November 30, 2012 report
Research model suggests moons of some planets developed from rings
(Phys.org)—French researchers Sébastien Charnoz and Aurélien Crida have proposed in a paper published in the journal Science that moons that orbit some of the planets in our solar system came about due to accretion from material in rings that used to surround the planets, rather than as entities that took shape while their host planets were forming.
Space researchers have long proposed that moons circulating planets generally came to exist in one of three ways: as entities that formed on their own as their host was developing, as clumps that coalesced from material shed from a planet struck by some other body, or by being captured as they passed by. In this new research, Charnoz and Crida propose a fourth possibility – that the moons were formed from material in rings that surrounded their host planet.
In attempting to explain how moons orbiting planets such as Uranus, Neptune and Pluto, came about, the researchers created mathematical models that could predict moon formation from material surrounding a planet. Their models suggest that when material in a ring reaches a certain critical point at some distance from the host, called the Roche radius, the gravity from the host planet is offset by the gravitational pull that each piece exerts on others in the ring. Because of this, material in the ring begins to coalesce with some pieces eventually accreting enough material to form a moon. They add that the speed at which material in the ring orbits the host may account for the number of moons that form. Slow moving material might result in the formation of several small moons, while fast moving material may result in just one, as might have been the case with Earth and its single moon. Their model explains, they suggest, why all of the moons orbiting planets (except for Jupiter) in our solar system grow in size as they orbit farther from the host planet. Jupiter they say, is an exception, with its moons likely originating in tandem with the planet birth itself.
The researchers concede that their models can't explain how the rings themselves came to exist, but suggest it's possible that they came about due to collisions with other bodies moving through space.

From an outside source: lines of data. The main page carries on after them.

Calculated properties

rhombohedral ordered Mg0.5Hg0.5S [No. 166], neutral Mg-on-Hg antisite defect (Mg_Hg), 28-atom supercell | r2SCAN | average outward relaxation of the first-neighbor shell around the defect: -0.061 Å | maximum host-atom displacement: 0.061 Å
triclinic magnesium titanate (MgTiO3) [No. 2], (100)-oriented surface, film thickness 5.0 Å | HSE06 | E_vac − E_VBM: 6.8 eV
trigonal ordered Ba0.5Sr0.5 [No. 164], (10-10)-oriented surface, film thickness 14.7 Å | HSE06 (remark: doubtful: it includes the strain energy of another functional's geometry) | surface energy σ: 0.3 J/m²
tetragonal Nb6WPt [No. 139], neutral Pt-on-W antisite defect (Pt_W), vs. pure elements, 32 atoms/cell | HSE06 (remark: doubtful: it includes the strain energy of another functional's geometry) | E_f: -1.3 eV
Au6Cu5 [Immm], (001) surface, 11.8 Å film | r2SCAN | WF: 4.9 eV
monoclinic KCdFCl2 [No. 11] | optB86b-vdW | calculated widest gap in the density of states around E_F: 3.839 eV | calculated occupied-unoccupied gap: 3.839 eV
C15 ZrMo2 [Fd-3m], V substituting for Zr, 1 in 8 | r2SCAN | energy of substitution: 1.6 eV
monoclinic ordered CsBr0.6I0.4 [No. 12], neutral F in an interstitial position (F_i), 30-atom supercell | HSE06 | M_tot per cell: 1 μ_B | maximum spin magnetic moment on a single atom: 0.217 μ_B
dissociation of adsorbed BH2 into adsorbed BH and H on Rh(211) by optB88-vdW//rev-vdW-DF2 (remark: not checked against measurements) -> ΔE of reaction with adsorbates at infinite separation -0.31 eV
reaction of adsorbed TaBr5 with adsorbed Al to form adsorbed TaBr4 and adsorbed AlBr on the Al-terminated (110) facet of Al3Ta by r2SCAN+rVV10//rev-vdW-DF2 (remark: this method puts whole depositions too far uphill; the surface itself rearranges) -> ΔE of reaction with adsorbates at infinite separation -0.72 eV
slab of Si(110) whose top-layer atoms are each capped with one H, etch step F2(g) → F (on a further H) + F (on the site's own Si), with the surface's Si-Si (the named bond) and Si-H parted, which frees HF (the first reaction of F2 near the Si-Si back bond of (*Si)(*SiH)2SiF), in-plane cell area of 1.25 nm² by HSE06-D3(BJ)//r2SCAN+rVV10 with a ωB97M-V cluster correction (remark: not checked against measurements) -> ΔE_rxn from isolated reactants to product -6.06 eV
amorphous HfO2 with 6.7 OH per nm², reaction Hf(NMe2)4 → HfC8H24N4(H)* (in which the surface's O-H bond parts, with what it took from the surface in brackets; Hf(NMe2)4 = tetrakis(dimethylamido)hafnium) at a full inhibitor layer of benzenethiol (bound by PhSH + OH* → C6H5S* + H2O; 4.2 per nm²), less one molecule per cell,, 1.19 nm² cell by HSE06-D3(BJ)//r2SCAN+rVV10 (remark: not checked against measurements; one patch of a glass that a learned potential made) -> reaction energy to the adsorbed products, relative to the separated reactants -1.66 eV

Meep, on r2SCAN with the gap of G0W0 from r2SCAN run on Rb3Y2ScSe3S3 (C2/m, #12), gap: G0W0, wavelength: 193, period: 100, width: 30, height: 150 finished: 193 nm extinction ratio as a wire-grid polarizer = 31.5 dB, pass-axis transmittance of the wire grid at 193 nm = 30 %
r2SCAN run on CaPt3O7(0001) surface (R-3, #148) finished: valence band maximum below the vacuum level = 6.4 eV
r2SCAN run on InSiAsO6 (P312, #149), temperature: 500 finished: max. principal κL (500 K, BTE, r2SCAN) = 12.33 W/m·K, mean κ_lat at 500 K with no phonon–isotope scattering (r2SCAN phonon BTE) = 11.43 W/m·K, 4-phonon to total scattering rate ratio for heat-carrying modes (phonon BTE, r2SCAN, 500 K) = 5.3 %, r2SCAN BTE mean free path Λ50 at 50% thermal conductivity accumulation at 500 K = 34.0 nm, κ_lat along the a axis at 500 K from the phonon Boltzmann equation in r2SCAN = 12.33 W/m·K, b-axis κl at T = 500 K obtained by solving the BTE with the r²SCAN functional = 12.33 W/m·K
r2SCAN+rVV10 run on Cs2MgGeTe4(211) surface (I-42m, #121) finished: γ_surf = 0.3 J m⁻²
r2SCAN run on SrCu8Au4Zn (I4/mcm) finished: calculated density = 11.03 g/cm3, decomposition energy ΔEd (compound minus competing phases) = 57 meV/atom, cohesive energy of the solid = 3.61 eV atom⁻¹, Fermi-level density of states = 0.26 per eV per atom
HSE06, on the structure from r2SCAN, of the electrons alone, at long wavelengths run on BaRuO4 (P21/c) finished: refractive index anisotropy (Δn) = 0.103, refractive index n = 1.867
r2SCAN with the gap of HSE06, with independent particles run on LiScP2S6 (P-31c, #163) finished: largest principal static electronic refractive index n(0) = 2.52, WDD single-effective-oscillator energy Eo = 6.2 eV
anisotropic Eliashberg theory in r2SCAN run on ScBe2C2 (P-3m1), spin-orbit: if heavy finished: anisotropic Migdal–Eliashberg critical temperature Tc (r²SCAN, SOC-corrected where applicable) = 3.9 K
r2SCAN run on ZnIn3Pb3 (P4/nmm) finished: shear modulus G = 9 GPa, Young's modulus (Y) = 25 GPa
r2SCAN run on Tl2Zn3Se4 (Pmc2_1, #26) finished: formation energy per atom = -0.6 eV atom⁻¹
r2SCAN+rVV10 run on CsSm5Te8 (C2/m, #12) finished: calculated density = 5.84 g/cm3, decomposition energy ΔEd (compound minus competing phases) = 27 meV/atom
HSE06 run on Si3P4 (P2_1/m, #11) finished: calculated smallest direct band-gap energy Eg,dir = 1.47 eV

When a planetary tidal disk—like Saturn's rings—spreads beyond the Roche radius (inside which planetary tides prevent aggregation), satellites form and migrate away. Here, we show that most regular satellites in the solar system probably formed in this way. According to our analytical model, when the spreading is slow, a retinue of satellites appear with masses increasing with distance to the Roche radius, in excellent agreement with Saturn's, Uranus', and Neptune's satellite systems. This suggests that Uranus and Neptune used to have massive rings that disappeared to give birth to most of their regular satellites. When the spreading is fast, only one large satellite forms, as was the case for Pluto and Earth. This conceptually bridges the gap between terrestrial and giant planet systems.